OK. In classical calculus we were able to ignore all these terms. So in the classical world ft plus 6 minus ft was about f prime t times x. And that's precisely this formula. But if you use Brownian motion here-- so what I'm trying to say is if B at some time t plus x, minus Brownian motion B at time t, then let's just write down the Taylor formula.

We get f prime at Bt. x will be this difference, B at t plus x minus B of t. That's like the difference in Bt. So up to this much we see this formula. And the next term, we get the second derivative of this function over 2 and x squared, x plus this difference. So what we get is dBt squared. OK?

But as you saw, this is no longer ignorable. That is like a dt, as we deduced. And that comes into play. So the correct-- then by Taylor expansion, the right way to do it is df is equal to the first derivative term, dBt, plus the second derivative term, double prime over 2 dt.

This is called Ito's lemma. And now let's say if you want to remember one thing from the math part, try to make it this one. This had great impact. If you follow the logic it makes sense.

It's really amazing how somebody came up with for the first time because it all makes sense. It all fits together if you think about it for a long time. But actually, I once saw that Ito's lemma is one of the most cited lemmas, like most cited paper. The paper that's containing this thing. Because people think it's nontrivial.

Of course, there are facts that are being used more than these classical facts, like trigonometric functions, exponential functions. They are being used a lot more than this, but people think that's trivial so they don't site it in their research and paper. But this, people respect the result. It's a highly nontrivial result.

And it's really amazing how just by adding this term, all this theory of calculus all now fit together. Without this-- maybe it's a too strong statemeng-- but really Brownian motion becomes much more rich because of this fact. Now we can do calculus with it.

So there's two things to remember. Well, if you want to remember one thing, that's Ito's lemma.

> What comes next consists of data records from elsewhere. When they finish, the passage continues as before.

Relaxed structures: Fm-3m LaS(100) on Im-3m W(110)

5 cells of LaS(100) on 12 of W(110), with [031] along [1-10]; the film is strained by +2.2% and −3.7% in the plane and +0.5% along its normal. The learned potential PET-MAD placed the film on the substrate, for up to three pairs of terminations. DFT then relaxed up to 6 Å on each side of the interface, with the rest of the substrate held and the rest of the film rigid, and the same atoms of each slab alone.

The interface (20 La, 20 S and 72 W atoms), relaxed in r2SCAN+rVV10:
112
Lattice="-7.295 5.1584 0 -5.4713 -7.7376 0 0 0 35.84" pbc="T T F"
W -7.294 -6.445 6.547
W -4.559 -6.445 6.547
W -10.942 -3.866 6.547
W -8.206 -3.866 6.547
W -5.47 -3.866 6.547
W -2.735 -3.866 6.547
W -9.118 -1.287 6.547
W -6.382 -1.287 6.547
W -3.647 -1.287 6.547
W -0.911 -1.287 6.547
W -7.294 1.292 6.547
W -4.559 1.292 6.547
W -5.47 -7.736 8.698
W -9.118 -5.157 8.698
W -6.382 -5.157 8.698
W -3.646 -5.157 8.698
W -10.03 -2.578 8.698
W -7.294 -2.578 8.698
W -4.558 -2.578 8.698
W -1.823 -2.578 8.698
W -8.206 0.001 8.698
W -5.47 0.001 8.698
W -2.734 0.001 8.698
W -6.382 2.58 8.698
W -4.559 -6.448 10.926
W -8.207 -3.869 10.926
W -5.471 -3.869 10.926
W -2.736 -3.869 10.926
W -9.119 -1.29 10.926
W -6.383 -1.29 10.926
W -3.648 -1.29 10.926
W -0.912 -1.29 10.926
W -7.295 1.29 10.926
W -4.559 1.29 10.926
W -1.824 1.29 10.926
W -5.471 3.869 10.926
W -9.114 -5.152 13.163
W -6.383 -5.156 13.172
W -3.646 -5.155 13.158
W -10.034 -2.587 13.165
W -7.295 -2.582 13.161
W -4.561 -2.583 13.159
W -8.208 -0.001 13.163
W -5.467 0 13.165
W -2.734 -0.004 13.157
W -9.115 2.581 13.159
W -6.382 2.581 13.162
W -7.294 5.157 13.171
W -7.299 -6.438 15.395
W -10.93 -3.863 15.43
W -8.213 -3.874 15.433
W -5.477 -3.865 15.404
W -2.742 -3.842 15.397
W -11.85 -1.298 15.393
W -9.12 -1.308 15.381
W -6.366 -1.297 15.38
W -3.635 -1.319 15.397
W -7.309 1.297 15.384
W -4.553 1.304 15.377
W -8.196 3.86 15.408
W -3.659 -5.135 17.452
W -7.277 -2.558 17.534
W -8.22 -0.022 17.491
W -5.454 0.016 17.49
W -2.723 -0.024 17.45
W -6.389 2.554 17.538
W -6.423 -5.201 17.622
W -12.725 -2.543 17.59
W -4.576 -2.564 17.732
W -9.977 -2.533 17.722
W -3.7 2.539 17.709
W -9.084 2.557 17.778
S -6.001 -6.389 20.247
La -3.613 -4.646 20.29
La -2.936 -0.429 20.271
La -6.939 0.045 20.272
S -4.483 1.925 20.342
La -7.632 -4.025 20.385
S -5.209 -2.282 20.361
S -9.403 -1.87 20.401
S -8.647 2.368 20.398
La -6.238 4.097 20.388
La -6.018 -6.408 23.297
S -3.656 -4.615 23.284
S -7.642 -4.088 23.34
La -5.272 -2.27 23.289
La -9.292 -1.77 23.311
S -2.906 -0.465 23.276
S -6.928 0.038 23.286
La -4.565 1.847 23.296
La -8.583 2.35 23.3
S -6.213 4.167 23.34
S -6.019 -6.41 26.245
S -5.29 -2.283 26.245
S -9.302 -1.767 26.245
S -4.56 1.844 26.245
S -8.573 2.36 26.245
La -3.645 -4.603 26.251
La -7.658 -4.087 26.251
La -2.916 -0.476 26.251
La -6.928 0.04 26.251
La -6.199 4.166 26.251
La -6.018 -6.409 29.06
La -5.288 -2.282 29.06
La -9.301 -1.766 29.06
La -4.559 1.845 29.06
La -8.571 2.36 29.06
S -3.646 -4.604 29.314
S -7.658 -4.088 29.314
S -2.916 -0.477 29.314
S -6.929 0.039 29.314
S -6.199 4.165 29.314

The strained slab of Fm-3m LaS(100) alone (20 La and 20 S atoms), relaxed in r2SCAN+rVV10:
40
Lattice="-7.295 5.1584 0 -5.4713 -7.7376 0 0 0 22.4" pbc="T T F"
S -5.998 -6.411 6.664
S -5.269 -2.284 6.664
S -9.281 -1.768 6.664
S -4.539 1.843 6.664
S -8.552 2.359 6.664
La -3.627 -4.605 6.914
La -7.64 -4.089 6.914
La -2.898 -0.478 6.914
La -6.91 0.037 6.914
La -6.181 4.164 6.914
La -6 -6.412 9.69
La -5.27 -2.285 9.69
La -9.282 -1.769 9.691
La -4.54 1.841 9.69
La -8.553 2.357 9.69
S -3.628 -4.606 9.751
S -7.64 -4.09 9.751
S -2.898 -0.48 9.751
S -6.911 0.036 9.751
S -6.181 4.163 9.751
S -6.001 -6.415 12.657
La -3.627 -4.608 12.663
La -7.639 -4.092 12.663
S -5.271 -2.288 12.657
S -9.283 -1.772 12.657
La -2.897 -0.481 12.663
La -6.909 0.034 12.663
S -4.542 1.839 12.657
S -8.554 2.355 12.657
La -6.18 4.161 12.663
La -5.999 -6.414 15.472
La -5.27 -2.287 15.472
La -9.282 -1.771 15.472
La -4.54 1.839 15.472
La -8.552 2.355 15.472
S -3.627 -4.609 15.726
S -7.639 -4.093 15.726
S -2.897 -0.482 15.726
S -6.91 0.034 15.726
S -6.18 4.16 15.726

If you want to remember two things, it's just quadratic variation, dBt squared is equal to dt.

And I remember that's exactly because Bt is like a normal variable with 0t, and time scale Bt is like a normal [INAUDIBLE] interfering with t. dBt squared is like the variance of it. So it's t, and if you differentiate it, you get dt. That was exactly how we computed it.

So, yeah, I'll just quickly go over it again next time just to try to make it stick in to your head. But please, think about it. This is really cool stuff. Of course, because of that computation calculus using Brownian motion, it becomes a lot more complicated. Anyway, so I'll see you on Thursday. Any last minute questions? Great.